The popular social media app TikTok has been considering different ways it can separate itself from the large Chinese technology company that owns it, ByteDance, as a U.S. ban looms. One of those avenues is for American investors to buy out the app.

In a statement released by TikTok, they said that keeping the app running is their main objective, so changing their business model wouldn't be something they're against.

"We remain fully committed to protecting our users' privacy and security as we build a platform that inspires creativity and brings joy for hundreds of millions of people around the world," a TikTok spokesperson said.

According to NPR, this week Congress advanced legislation that would make it so that federal employees would not be able to use TikTok on government-issued devices, as Washington continues to crackdown on the Chinese-owned app. A former member of general counsel at the National Security Agency, Stewart Baker, said that Washington is looking at TikTok the same way they would look at any other business with American sanctions.

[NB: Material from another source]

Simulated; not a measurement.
{"formula": "SrLaAu2", "space_group": "P4/mmm", "property": "plasma frequency and Fermi velocity", "method": {"name": "r²SCAN", "program": "The DFT code and BoltzTraP2 26.3.1", "known_error": "In our tests on 28 metals, its plasma frequencies missed the measured ones by 13% in the median and were mostly too high, most of all in the magnets Fe and FeSn, at 1.7 and 2.6 times the measured."}, "notes": ["BoltzTraP2 interpolated the bands from 450 irreducible k-points. The sums over the Fermi surface are at 300 K, without spin–orbit coupling. The plasma frequency is Drude's, unscreened. All electrons are taken to have one mean free path λ, which isn't calculated. Correlations that make electrons heavier are left out."], "structure": {"cell": {"a": 3.797, "c": 7.633}, "sites": [["Sr", "1a", 0, 0, 0], ["La", "1b", 0, 0, 0.5], ["Au", "2h", 0.5, 0.5, 0.2749]], "relaxed_in": "r²SCAN", "starting_structure": "a calculated one from the Alexandria database"}, "values": {"plasma_frequency_eV": 4.85, "rms_fermi_velocity_1e5_m_per_s": 5.6, "resistivity_times_mean_free_path_1e-16_ohm_m2": 12.4, "lowest_plasma_frequency_eV": 4.46, "highest_plasma_frequency_eV": 5.03, "resistivity_times_mean_free_path_along_best_axis_1e-16_ohm_m2": 11.8, "resistivity_times_mean_free_path_along_worst_axis_1e-16_ohm_m2": 14.0}, "ground_state": {"method": "r²SCAN", "program": "dft", "energy_above_hull_meV_per_atom": 39, "magnetic_order": "none"}, "notes_on_the_results": {"notes": ["The plasma frequency is 5.03 eV in the ab plane and 4.46 along c, with a root mean square of 4.85. On their own k-mesh, these sums have 0.79 states per eV and atom at the Fermi level.", "The resistivity times λ is 11.8 × 10⁻¹⁶ Ω m² in the ab plane and 14.0 along c, with a harmonic mean of 12.4.", "The remaining notes are on the crystal's structure and ground state.", "Another structure of this formula, one from Alexandria in space group Amm2, lies 16 meV per atom below the crystal."]}, "run_times": {"this_property": ["r²SCAN single point with band energies, 5 runs (4 atoms, 384 k-points): from 8 s (bands at 175 k-points) to 21 s (bands at 450 k-points) on 4 vCPUs, summing to 71 s.", "BoltzTraP2, band interpolation and Boltzmann transport, 3 runs (4 atoms, 4 bands): from 6 s (450 irreducible k-points) to 8 s (175 irreducible k-points) on 4 vCPUs (AMD EPYC), summing to 21 s.", "Together these used 6.1 vCPU-minutes."]}}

"When we talk about sanctions against Russian oligarchs and kleptocrats, well, the sanctions are that no American can do business with them," he said.  "And now that same sanction might be used against TikTok."

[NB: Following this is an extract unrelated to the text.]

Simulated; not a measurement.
{"formula": "Y2Si(PO4)2(P2O7)", "space_group": "P2_12_12", "property": "spin–orbit splittings at the band edges", "method": {"name": "r²SCAN with spin–orbit coupling", "program": "dft", "known_error": "In our tests on 11 semiconductors with no atom heavier than tellurium, r²SCAN's split-off energies were typically 5% under the measured ones (in Carrier and Wei, arXiv:cond-mat/0403409), while its gaps are usually too narrow, and its spin splittings have had only one test against measurement (Sakano et al., arXiv:1205.3005)."}, "notes": ["The bands, and so the gap, were made self-consistent with spin–orbit coupling, with no atom moved.", "Coordinates of k are in the reciprocal axes of the conventional cell.", "The remaining notes are on the crystal's structure and ground state.", "A crystal with this formula and space group has been made, but this one began from another, predicted structure, and needn't have the same arrangement of atoms.", "The gap in r²SCAN is typically 20 to 30% too narrow, by our tests."], "structure": {"cell": {"a": 7.007, "b": 16.355, "c": 5.46}, "sites": [["Y", "4c", 0.0938, 0.2837, 0.1324], ["Si", "2a", 0, 0, 0.5374], ["P", "4c", 0.088, 0.1692, 0.686], ["P", "4c", 0.1349, 0.4273, 0.6508], ["O", "2b", 0, 0.5, 0.5705], ["O", "4c", 0.0773, 0.7922, 0.8308], ["O", "4c", 0.0718, 0.0726, 0.7177], ["O", "4c", 0.0931, 0.3982, 0.9035], ["O", "4c", 0.087, 0.1856, 0.4152], ["O", "4c", 0.1225, 0.3655, 0.4514], ["O", "4c", 0.1645, 0.97, 0.3504], ["O", "4c", 0.2354, 0.6986, 0.1749]], "relaxed_in": "r²SCAN", "starting_structure": "a calculated one from the Open Quantum Materials Database"}, "values": {"r²SCAN_gap_without_the_coupling_eV": 6.42, "r²SCAN_gap_with_the_coupling_eV": 6.42, "valence_top_at": "zone-boundary point k = (0, 0, 0.5)", "conduction_bottom_at": "Γ", "valence_spin_splitting_meV": 0, "conduction_spin_splitting_meV": 0, "conduction_spin_splitting_coefficient_α_eV_Å": "under 0.05"}, "ground_state": {"method": "r²SCAN", "program": "dft", "energy_above_hull_meV_per_atom": 11, "magnetic_order": "none"}, "notes_on_the_results": {"notes": ["Without the coupling, neither edge is a threefold level that lies clear of the other bands, so no split-off energy is given.", "Spins at the valence edge: the band's two branches lie within 1 meV of each other. At the zone-boundary point k = (0, 0, 0.5) the level is fourfold, or nearly, so no one linear coefficient describes it.", "Spins at the conduction edge: the band's two branches lie within 1 meV of each other. Near Γ they have no splitting that is linear in k, or one with a coefficient under 0.05 eV Å."]}, "run_times": {"this_property": ["r²SCAN+SOC single point with band energies (44 atoms, 18 k-points, with a search for the band edges over many further k-points): 4.2 min on 16 vCPUs (AMD EPYC)."]}}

Baker went on to describe how if the ban were to go through, then there would be heavy fines and consequences connected to American's who chose to still use the app while it's still connected to its Chinese parent company. TikTok also would no longer be available in the app store.

"No American can give them advertising money," he said. "No American may pay them for the app. No American can enter into a transaction to put them into their app store."

Despite TikTok saying that if they had a request from Beijing to share any of the information they have gathered in the app they would decline, Baker clarified that if the Chinese government really wanted to extract information from the app that they can whenever they want. 

"The assumption, which I think is accurate, is any time the Chinese government wants it, they can have it," Baker said.

The conclusion, then, is that if things continue to move the way they have in Congress, that TikTok might inevitably reach it's end in the United States if they stay connected to their company in China unless an American investor or someone else comes and takes over.